The salt, pitchers, syringes and probe allowed us to measure the stream flows through a method called salt-dilution gauging. A concentrated salt-water solution is released upstream and the probe is placed downstream. As the salt reaches the probe, the electrical conductivity (a property of water directly influenced by dissolved salt) increases sharply before slowly returning to normal as the salt passes. The resulting data is used to calculate an accurate stream flow in liters per second. Repeated measurements over time give an idea of how the quantity of water fluctuates between rainy and dry seasons.
As well as measuring the quantity of the water, we also test its quality. The turbidity meter shows how clear the water is. Water with a lot of sediment suspended in it will have a very high turbidity. Using the multi-parameter probe we measure properties such as temperature, pH, electrical conductivity, and dissolved oxygen which provide more information about the water quality. We also took samples from every spring along the northern slope of the volcano and at various locations along the stream bed to be sent for laboratory analysis.

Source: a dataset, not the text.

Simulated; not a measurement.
{"formula": "Zr2BiAs", "space_group": "R-3m", "property": "orbital make-up of the electronic states", "method": {"name": "r²SCAN, with Löwdin's projections of the states", "program": "our DFT code", "known_error": "In our tests on 61 crystals, our DFT code and VASP agreed within 0.05 eV on a centre and 1 point on a share nine times in ten, but another choice of orbitals often changes a share by 10 to 60% of itself, and typically moves a centre by 0.1 eV, or by 0.3 for an early metal's d and 0.7 for a metal's p."}, "notes": ["Our DFT code projects the states on free atoms' orbitals, made orthogonal by Löwdin's method, and our own script averages over energy, so counts and shares are approximate.", "A shell's centre is the mean energy of the middle 80% of its filled states, over all its element's atoms, and its marks are the means around their 10% and 90% points. Its count includes its share of the bonds, so a formally empty shell has one too.", "Energies are from the Fermi level, and states are counted down to −17 eV. A shell may have gaps between its marks, so its centre is a mean and needn't be a level. Weight in a distant band can pull a mark far out, and the centre too.", "Densities of states are of both spins, and are converged to about 5%, except beside narrow peaks and in dips. Those at the Fermi level are averaged over about 0.1 eV, so beside a steep edge they take in its tail.", "The rest of the states lies in shells that aren't named, such as most elements' outer s, or in no orbital, as between the atoms. Most metals' empty p shells aren't projected on, so their neighbours' counts and shares take in part of that weight.", "These states are calculated without spin–orbit coupling, which would split Bi 6p."], "caution": "The crystal's structure or ground state is in some doubt; see the notes after the results.", "values": {"filled_shells": {"Zr 4d": {"electrons_per_atom": 3.1, "centre_eV": -2.62, "lower_mark_eV": null, "upper_mark_eV": -0.4}, "Bi 6s": {"electrons_per_atom": 1.6, "centre_eV": -11.26, "lower_mark_eV": -11.9, "upper_mark_eV": -10.0}, "Bi 6p": {"electrons_per_atom": 3.7, "centre_eV": -2.81, "lower_mark_eV": -4.7, "upper_mark_eV": -1.1}, "As 4s": {"electrons_per_atom": 1.5, "centre_eV": -11.96, "lower_mark_eV": -12.4, "upper_mark_eV": -10.9}, "As 4p": {"electrons_per_atom": 3.7, "centre_eV": -4.11, "lower_mark_eV": -5.3, "upper_mark_eV": -2.7}}, "states_at_the_fermi_level_per_eV_per_atom": 0.41, "mean_states_per_eV_per_atom_in_ranges_from_the_fermi_level": {"−1.5 to 0 eV": 0.46, "−0.3 to 0 eV": 0.49, "0 to 0.3 eV": 0.4, "0 to 1.5 eV": 0.66}, "shares_at_the_fermi_level_percent": {"Zr 4d": 86, "Bi 6p": 7, "As 4p": 3, "the rest": 4}, "states_at_the_fermi_level_per_eV_per_atom_of_its_element": {"Zr 4d": 0.7, "Bi 6s": 0.007, "Bi 6p": 0.11, "As 4s": 0.004, "As 4p": 0.041}}, "structure": {"cell": {"a": 3.981, "c": 20.394}, "sites": [["Zr", "6c", 0, 0, 0.2345], ["Bi", "3a", 0, 0, 0], ["As", "3b", 0, 0, 0.5]], "relaxed_in": "r²SCAN", "starting_structure": "a calculated one from the Alexandria database"}, "ground_state": {"method": "r²SCAN", "program": "our DFT code", "energy_above_hull_meV_per_atom": 101, "magnetic_order": "none"}, "notes_on_the_results": {"notes": ["Part of Zr 4d lies far down, among the s bands, which pull its lower mark down to −7.2 eV, so that isn't given as a value.", "Within 1.5 eV of the Fermi level the density of states, per eV and atom and averaged over about 0.1 eV, is highest (1.35) at the upper end of that range. Within 1.5 eV of the Fermi level it is lowest (0.30) at −1.25 eV.", "The remaining notes are on the crystal's structure and ground state.", "The crystal lies 101 meV per atom above another structure of this formula, one from OQMD in space group P6_3/mmc."]}, "run_times": {"this_property": ["Our DFT code, r²SCAN single point with density of states (4 atoms, 11×11×11 k-mesh, 19×19×19 k-mesh for the density of states): 9 s on 16 vCPUs (AMD EPYC)."]}}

None of this work results in concrete solutions or visible results in the way that a pipeline bridge spearing through the treetops or a new rainwater harvesting tank right next to someone’s home do. But the data we collect gives us a better understanding of the water resources and needs in these communities. It helps us continue to work with and help them as effectively as possible. This is the motivation that drove me up the sunbaked slopes of the Telica volcano with that heavy pack day after day.